**Exercise**
From the data below, repeat exactly the lines from the line with "NbTa4Mo; P3m1, #156;" to the line with "MnAuNi; I4mm; -;", both included.

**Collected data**

[Start of section]

DFT results

TaSi [P213] was studied in DFT (r2SCAN), where its magnetization M equals 0.00 μB/atom.
Within r2SCAN+rVV10, Ga3S4 [Cc] is found to have a magnetization M of 0.00 μB/atom.
HfTi2O6 [Pbcn] was studied in DFT (r2SCAN), where its magnetization M equals 0.00 μB/atom.
Sc3Mn3Al7Si5 [P63/mmc] was studied in DFT (r2SCAN), where its magnetization M equals 0.00 μB/atom.
Co2RuSb4 [C2/m] was studied in r2SCAN+rVV10, where its magnetization M equals 0.00 μB/atom.
Within DFT (r2SCAN), CrNi2Ga2 [C2/m] is found to have a magnetization M of 0.02 μB/atom.
Sn2NbTe6 [P-1] was studied in r2SCAN+rVV10, where its magnetization M equals 0.00 μB/atom.
Cr8GaGe3C4 [P-6m2] was studied in DFT (r2SCAN), where its magnetization M equals 0.09 μB/atom.
Within DFT (r2SCAN), InMo3N5 [P31m] is found to have a magnetization M of 0.00 μB/atom.
Within DFT (r2SCAN), KTiCd5 [P3m1] is found to have a magnetization M of 0.00 μB/atom.
LiMnPt [P4/mmm] was studied in DFT (r2SCAN), where its magnetization M equals 0.00 μB/atom.
Within r2SCAN+rVV10, ZrAs2Se5 [P-1] is found to have a magnetization M of 0.00 μB/atom.
Within DFT (r2SCAN), BaZn3O4 [I-42m] is found to have a magnetization M of 0.00 μB/atom.
Within r2SCAN+rVV10, NbAsS5 [P1] is found to have a magnetization M of 0.00 μB/atom.
Ca2La3Fe2Nb2P2N7 [I4/mmm] was studied in DFT (r2SCAN), where its magnetization M equals 0.00 μB/atom.
Within DFT (r2SCAN), Nb2MnCoSi2 [P-62m] is found to have a magnetization M of 0.14 μB/atom.
Within PBE0, Be15Al4O21 [Cm] is found to have a magnetization M of 0.00 μB/atom.
Within DFT (r2SCAN), LiBSe2O8 [P-4] is found to have a magnetization M of 0.00 μB/atom.
Within r2SCAN+rVV10, CoScVS4 [I-42d] is found to have a magnetization M of 0.14 μB/atom.
BiCuTiO4 [Aem2] was studied in r2SCAN+rVV10, where its magnetization M equals 0.00 μB/atom.
Within DFT (r2SCAN), CuHf2O5 [P21] is found to have a magnetization M of 0.00 μB/atom.
Hf6Ge [C2/m] was studied in DFT (r2SCAN) (remark: the magnetic order is undecided), where its magnetization M equals 0.02 μB/atom.
Within r2SCAN+rVV10, theta-Al2O3 [C2/m] is found to have a magnetization M of 0.00 μB/atom.
ZrO2 [C2/m] was studied in DFT (r2SCAN), where its magnetization M equals 0.00 μB/atom.
VS [Pmmn] was studied in DFT (r2SCAN), where its magnetization M equals 0.00 μB/atom.
Sc7Pd3H8 [P63mc] was studied in DFT (r2SCAN), where its magnetization M equals 0.00 μB/atom.
Zn2MoTc2N6 [P1] was studied in DFT (r2SCAN), where its magnetization M equals 0.00 μB/atom.
Sr2Al6O11 [Pnnm] was studied in DFT (r2SCAN), where its magnetization M equals 0.00 μB/atom.
Sc4B [P-3m1] was studied in DFT (r2SCAN), where its magnetization M equals 0.31 μB/atom.
AlSi2Bi [P1] was studied in r2SCAN+rVV10, where its magnetization M equals 0.00 μB/atom.
Mn6SiB [Pmc21] was studied in DFT (r2SCAN), where its magnetization M equals 0.00 μB/atom.
Within DFT (r2SCAN), HfAl3Si [Cm] is found to have a magnetization M of 0.00 μB/atom.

{"compound": "TaBO4(110) contacted by TiN(100)", "method": "r²SCAN+rVV10 with HSE06 band edges", "remark": "this method failed a lab check: a barrier's change between two metals on one substrate", "n-SBH [eV]": 0.710, "p-SBH [eV]": 4.58}
{"compound": "LaAlO3(11−20) (rhombohedral perovskite structure)/Os(0001) interface", "method": "r²SCAN+rVV10", "metal–substrate distance [Å]": 1.99}
{"compound": "AgMg(110) on LaOBr(001) (matlockite structure)", "method": "r²SCAN+rVV10", "metal–substrate distance [Å]": 3.25}
{"compound": "I4/m Nb5Te4(110) on Pnma PtSi(011)", "method": "r²SCAN+rVV10", "ideal work of separation [J m⁻²]": 0.985, "closest atomic contact across the interface [Å]": 2.51, "contact potential difference V_CPD [eV]": -1.01}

First-principles data

When an F atom (bonded to Hf of the surface) of intact adsorbed ClF3 on hydroxylated monoclinic HfO2(-111), with 2.3 terminal OH and 2.3 bridging OH per nm² (coverage 0.76 per nm²) is calculated with PBEsol ΔSCF on r2SCAN+rVV10 geometries (remark: its lab check passed, but had no case like this; partly dissociated, with a bond stretched by over 18%; at best metastable, as a reacted form is lower; less sure, as electrons probably drifted into a level that the hole pulls down), the core-level F 1s binding energy (from the vacuum level of the adsorbate-free surface, calibrated to one measured line) is 689.50 eV.
When a surface F atom (bonded to Al; accepting an H bond from Br; 0.4 Å above the adsorbate-free surface's top heavy atom) beside intact adsorbed HBr on F-terminated amorphous Al2O3 (7.2 F nm⁻²) (surface concentration Γ = 0.90 nm⁻²) is calculated with HSE06 ΔSCF on r2SCAN+rVV10 geometries (remark: its lab check passed, but had no case like this; one small patch, and a learned potential made the glass; the surface is metastable, as it has a lower form; a bond of the surface opens), the core-level F 1s binding energy (from the vacuum level of the adsorbate-free surface, calibrated to one measured line) is 691.76 eV.
When an F atom (in FS; bonded to S) of reacted SF4 (split into FS (on Si) and 3 × F (on Si)) on clean Si(100)-p(2×2) surface with asymmetric dimers (surface concentration Γ = 0.85 nm⁻²) is calculated with r2SCAN ΔSCF on r2SCAN+rVV10 geometries (remark: its lab check passed, but had no case like this; other products may be lower; less sure, as electrons probably drifted into a level that the hole pulls down), the core-level F 1s binding energy (from the vacuum level of the adsorbate-free surface, calibrated to one measured line) is 689.96 eV.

First-principles data

TASK on r2SCAN geometries gives the prismatic stacking fault on (11-20) in zinc oxide (ZnO) (#186) (R = 1/2[1$\bar{1}$01], 31 Å between successive fault planes) (remark: not checked against measurements; a shift away from the gap comes only from the repetition) a theoretical BGN of -0.005 eV, a ΔE$_{VBM}$ (E$_{VBM}$ minus that of the perfect crystal) of 0.016 eV and a conduction band offset relative to the perfect crystal (positive upward) of 0.021 eV. DFT (r2SCAN) gives the inversion domain boundary of the type IDB* on (11-20) in InN (P63mc) (repeated every 30 Å) (remark: not checked against measurements; a shift away from the gap comes only from the repetition) a theoretical BGN of -0.008 eV, a ΔE$_{VBM}$ (E$_{VBM}$ minus that of the perfect crystal) of 0.004 eV and a conduction band offset relative to the perfect crystal (positive upward) of 0.012 eV. HSE06 on r2SCAN geometries predicts that the inversion domain boundary of the type IDB* on (11-20) in CdSe (P63mc) (after sliding sideways from the ideal structure, repeated every 30 Å) (remark: not checked against measurements; a shift away from the gap comes only from the repetition) has a theoretical BGN of -0.018 eV, a ΔE$_{VBM}$ (E$_{VBM}$ minus that of the perfect crystal) of 0.004 eV and a conduction band offset relative to the perfect crystal (positive upward) of 0.022 eV. DFT (r2SCAN) gives the coherent twin boundary on (111) in aluminum antimonide (AlSb) (#216) (rotation-type twin, equibiaxial in-plane tensile strain of 2%, twin-to-twin separation 36 Å) (remark: not checked against measurements; a shift away from the gap comes only from the repetition) a theoretical BGN of 0.049 eV, a ΔE$_{VBM}$ (E$_{VBM}$ minus that of the perfect crystal) of -0.003 eV and a conduction band offset relative to the perfect crystal (positive upward) of -0.051 eV. HSE06 on r2SCAN geometries predicts that the shifted antiphase boundary on (110) in boron phosphide (BP) (#216) (repeat distance 30 Å) (remark: not checked against measurements) has a theoretical BGN of 0.168 eV, a ΔE$_{VBM}$ (E$_{VBM}$ minus that of the perfect crystal) of 0.149 eV, a conduction band offset relative to the perfect crystal (positive upward) of -0.019 eV and a theoretical band gap of the perfect crystal of 1.960 eV. DFT (r2SCAN) gives the intrinsic stacking fault on (111) in silicon (Si) (#227) (ε$_⊥$ = +3% (tension positive), energies as enthalpies at the resulting constant normal stress, period 45 Å) (remark: not checked against measurements; a shift away from the gap comes only from the repetition) a theoretical BGN of 0.018 eV, a ΔE$_{VBM}$ (E$_{VBM}$ minus that of the perfect crystal) of 0.055 eV and a conduction band offset relative to the perfect crystal (positive upward) of 0.038 eV. DFT (r2SCAN) predicts that the extrinsic stacking fault on (0001) in gallium nitride (GaN) (#186) (repeat distance 54 Å) (remark: not checked against measurements) has a theoretical BGN of 0.118 eV, a ΔE$_{VBM}$ (E$_{VBM}$ minus that of the perfect crystal) of 0.063 eV and a conduction band offset relative to the perfect crystal (positive upward) of -0.054 eV. TASK on r2SCAN geometries gives the shifted antiphase boundary on (110) in gallium arsenide (GaAs) (#216) (with a lateral rigid-body shift off the ideal structure, periodically repeated every 30 Å) (remark: not checked against measurements; a shift away from the gap comes only from the repetition) a theoretical BGN of 0.149 eV, a ΔE$_{VBM}$ (E$_{VBM}$ minus that of the perfect crystal) of 0.172 eV and a conduction band offset relative to the perfect crystal (positive upward) of 0.022 eV.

Calculated properties

crystal; space group; system; method; remark; calculated bandgap energy [eV]; measured
CuAgCdGeS2Te2; C2; -; HSE06 hybrid DFT; -; 0.71; -
V3Nb; P4/mmm, #123; lattice fixed to that of V3W; HSE06 hybrid DFT; -; 0.00; -
Sc4PdAg; Cmmm, #65; -; HISS+SOC; -; 0.00; -
YAg2Si2; Fmmm, #69; -; HSE06 hybrid DFT; -; 0.00; -
ordered InP0.4As0.6; Imm2, #44; -; HSE06 hybrid DFT; -; 0.76; InP0.4As0.6 (alloy, F-43m): band gap 0.79 eV (film, 77 K, photoluminescence)
CdI2-type HfSe2; -; -; HSE06+D3(BJ); -; 1.16; band gap 1.13 eV (CdI2 type, indirect, optical absorption)
NbTa4Mo; P3m1, #156; -; r2SCAN+rVV10; -; 0.00; -
TaSn; P6/mmm, #191; -; GGA-PBEsol; -; 0.00; -
Li2GeO3; Cmc21; on the lattice of Li2SiO3; mTASK; -; 6.31; unstrained Li2GeO3 (Cmc21): optical gap 6.0 eV
RbClF2; R-3m, #166; -; HSE06 hybrid DFT; -; 5.32; -
ordered MgS0.5Se0.5; I-42d, #122; -; GW (G0W0@r2SCAN); -; 4.82; -
MnAuNi; I4mm; -; BLYP; not the ground state; 0.00; -
SnH; R-3m; -; CAM-B3LYP; doubtful; 2.63; -
Ti4PtLi; P4/mmm, #123; -2.4% biaxial strain parallel to (110); HSE06 hybrid DFT; -; 0.00; -
Mg2PbSiSb4; I-4, #82; -1.6% biaxial strain parallel to (001); HSE06 hybrid DFT; -; 0.60; -
delta′-NbN; P63/mmc; +1.6% uniaxial strain along [0001], other dimensions held; HSE06 hybrid DFT; -; 0.00; unstrained NbN (Fm-3m): band gap 0 eV (a metal, no gap)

First-principles data

monoclinic CuBiCl4 (C2/m, no. 12) | DFT (LDA) | electron effective mass: 0.60 electron masses
monoclinic TaWS4 (P2/m, no. 10) | PBE+D3(BJ) | density of states within about 0.2 eV of the Fermi level: 0.494 states/eV per atom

[End of section]

**Result of this exercise**
NbTa4Mo; P3m1, #156; -; r2SCAN+rVV10; -; 0.00; -
TaSn; P6/mmm, #191; -; GGA-PBEsol; -; 0.00; -
Li2GeO3; Cmc21; on the lattice of Li2SiO3; mTASK; -; 6.31; unstrained Li2GeO3 (Cmc21): optical gap 6.0 eV
RbClF2; R-3m, #166; -; HSE06 hybrid DFT; -; 5.32; -
ordered MgS0.5Se0.5; I-42d, #122; -; GW (G0W0@r2SCAN); -; 4.82; -
MnAuNi; I4mm; -; BLYP; not the ground state; 0.00; -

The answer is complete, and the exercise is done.